Kasper Kortegaard said the market for quality cut trees is similar to the last couple of years, that "quality sells in garden centres and generally quality very clearly comes before origin and price".
He added: "It has been a good growing year in most places, but we are still seeing a shortage of higher quality trees in the market and a glut of lower quality trees.
"Wholesale prices are similar to last year in spite of the exchange rate having dropped about 10-15%. Our prices are almost identical to 2016. Retail prices also appear like they are going to be similar to 2016.
"We see British grown trees having a small competitive advantage in the short term, but it is worth noting that the seedlings, most of the labour involved in producing trees, mostly come from continental Europe and have not become any cheaper. Prices and quality from Scotland seem similar to 2016."
Kortegaard said he is seeing an increase in real container grown trees, through potted/re-potted trees are not as popular as they have been.
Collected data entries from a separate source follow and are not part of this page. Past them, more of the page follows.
Calculated properties

When the Fe2B2O5 (10-1) surface in P-1, #2 (O-terminated, with Fe, B and O beneath) is calculated with r²SCAN+U, the Δz of surface O (positive away from the slab center) is -0.26 Å.

When the V7Ge (100) surface in Pm-3, #200 (V-terminated, with 3 V beneath and, on the other side, V2Ge-terminated, with V beneath) is calculated with r²SCAN, the mean surface excess energy per unit area is 2.65 J/m^2 and the mean surface stress (fxx + fyy)/2 (tension positive) is 2.3 N/m.

We ran r²SCAN with HSE06 band edges on the Vac(O) defect in AlVO4 in C2/m, #12 (site 4i at 0.14 0 0.01) (remark: further charges may be stable) and found that its transition level ε(2+/+) measured from the VBM is 2.45 eV and its transition level ε(2+/+) measured down from the CBM is 1.42 eV.

We ran r²SCAN on the Zr6In2N (100) surface in Fm-3m, #225 (Zr2In2-terminated, with Zr4N beneath and, on the other side, Zr4N-terminated, with Zr2In2 beneath) and found that its mean surface excess energy per unit area is 1.56 J/m^2 and its mean surface stress (fxx + fyy)/2 (tension positive) is 2.3 N/m.

We ran HSE06 on the La(Ca)–V(Ca) center in CaF2 in Fm-3m, #225 and found that its complex binding energy (EF = Ev + Eg/2, energy released on pairing) is 1.17 eV.

We ran r²SCAN on Sc2GeTe in P63/mmc, #194 and found that its V/N is 23.4 Å3/atom.

We ran r²SCAN on the Ba3CaBi2O9 (10-10) surface in P-3m1, #164 (terminated by a half layer of O, with BaBiO, 2 O and BaCaO beneath) and found that its scalar surface stress ½ Tr f (positive if tensile) is -0.2 N/m.

We ran r²SCAN on the (001) surface of BaSrCuO3 in C2/m (ending in Ba over O) (remark: The ionisation energy lies outside the usual range, so it may be wrong) and found that its Δz of surface Ba (positive away from the slab center) is -0.16 Å.

When the V(F) defect in LiAsF6 in R-3, #148 is calculated with r²SCAN with HSE06 band edges, the zero-phonon line for hole capture in charge state 0 is 4.70 eV, the lattice reorganization energy λ (h⁺ capture, initial q = 0) is 2.59 eV, the average phonon energy for hole capture in charge state 0 is 51 meV, the Huang–Rhys factor S (lower bound, hole capture, q = 0) is 50.4, the classical nonradiative hole-trapping barrier (defect charge 0 before capture) is 0.43 eV and the emission peak energy for radiative hole capture in charge state 0 is 2.11 eV.

We ran r²SCAN+U on the (20-1) face of mawbyite (PbFe2(AsO4)2(OH)2) (terminated by a half layer of PbFe2, with 2 O beneath) and found that its filled surface-state position with respect to the VB maximum is 0.16 eV and its scalar surface stress ½ Tr f (positive if tensile) is 0.3 N/m.

We ran r²SCAN+rVV10 with HSE06 band edges on the Te(Zn) defect in Mg3ZnTe4 in P-43m, #215 and found that its transition level ε(2+/+) measured from the VBM is 0.34 eV, its transition level ε(2+/+) measured down from the CBM is 2.48 eV, its transition level ε(+/0) measured from the VBM is 0.75 eV, its transition level ε(+/0) measured down from the CBM is 2.07 eV, its transition level ε(0/-) measured from the VBM is 1.83 eV and its transition level ε(0/-) measured down from the CBM is 1.00 eV.

When the V(O) defect in TiSnO4 in I41md, #109 (site 8b at 0 0.2 0.24, in the growth that favours it most) is calculated with r²SCAN with HSE06 band edges (remark: further charges may be stable), the defect formation energy at mid-gap is -0.18 eV.

We ran r²SCAN on the A15 Nb3Si (100) surface in Pm-3n, #223 (terminated by a half layer of Nb, with Nb2Si beneath) and found that its γ_surf is 2.30 J/m^2.

When rhombohedral FeF3 in R-3c is calculated with r²SCAN+U, the formation energy is -2.64 eV atom⁻¹. As measured, it has a formation enthalpy of -1042 kJ/mol (trigonal).

We ran r²SCAN+rVV10 on the BaMnSbF (101) surface in P4/nmm, #129 (Sb-terminated, with MnF beneath) and found that its γ_surf is 0.81 J/m^2.

When the BaY4Si5O17 (010) surface in P21/m, #11 (terminated by a half layer of O, with O and Y beneath) is calculated with r²SCAN, the filled surface-state position with respect to the VB maximum is 0.85 eV, the unoccupied surface-state depth (Ec − Ess) is 0.20 eV and the scalar surface stress ½ Tr f (positive if tensile) is 0.8 N/m.

When the Te(i) defect in gamma-TeO2 in P212121, #19 is calculated with r²SCAN with HSE06 band edges, the PL FWHM (300 K, electron capture, initial charge +1) is 0.59 eV.

When the Sc6MoO12 (11-20) surface in R-3, #148 (Sc-terminated, with O, O, Sc and O beneath, from the bulk band edges) is calculated with r²SCAN, the ionisation energy is 5.25 eV.

When InSbO3 in R-3, #148 is calculated with r²SCAN+rVV10, the electron affinity of an isolated layer is 1.99 eV, the layer thickness between outermost atomic planes is 4.21 Å, the lattice strain on going from bulk to free-standing monolayer is -0.2 %, the bulk interlayer spacing is 6.67 Å and the shortest interlayer contact is 3.85 Å.

We ran r²SCAN+U on the (010) face of Ag2VO(P2O7) in P21/c, #14 (O-terminated, with Ag beneath, from the bulk band edges) and found that its ionisation energy is 6.19 eV.

We ran r²SCAN with HSE06 band edges on the Cl(O) defect in NaI3O8 in P-4, #81 (site 4h at 0.27 0.43 0.79) and found that its transition level ε(+/-) measured from the VBM is 2.69 eV and its transition level ε(+/-) measured down from the CBM is 1.96 eV.

We ran r²SCAN+U on the Mg(VO)2(PO4)2 (011) surface in P21/c, #14 (O-terminated, with a half layer of Mg and VO beneath, from the bulk band edges) and found that its electron affinity is 4.95 eV.

When the In(Bi) defect in BiIn3S4 in Cc, #9 is calculated with HSE06, the transition level ε(2+/+) measured from the VBM is 1.16 eV, the transition level ε(2+/+) measured down from the CBM is 0.04 eV, the transition level ε(+/0) measured from the VBM is 1.19 eV and the transition level ε(+/0) measured down from the CBM is 0.01 eV.

When the F(O)–H(i) center in InGaZnO4 in P2/m, #10 (an ordered alloy) is calculated with r²SCAN (remark: at or just beyond a band edge in HSE06), the transition level ε(2+/0) measured from the VBM is 2.19 eV.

Trees from the continent might be in transit up to 12 hours or so longer than trees from Scotland, but the weather in Scotland was unpredictable "often causing an earlier harvest than on the continent", he said.
"There is nothing to suggest continental trees are not as fresh as British grown trees. The driving distance from Inverness to London is just under 600 miles and from Kolding in Denmark to London just over 700 miles."
On quality, he said: "We have seen a trend in various mix grades and very "open" premium grades the past couple of years that appear very competitive on paper, however, they often turn out to contain many lower grade trees and are not as cheap as expected. Most suppliers grade differently and it is often very difficult to compare grades and prices on paper.
"We believe 'tight' grades are more transparent as you get the quality you are expecting and you can always buy in some good quality second grade trees and value trees and mix in to improve margins. This way garden centres can manage the mix of trees/prices/margins far better and have a fair chance of standing out successfully against super markets and DIY stores who sell cheap, lower quality trees."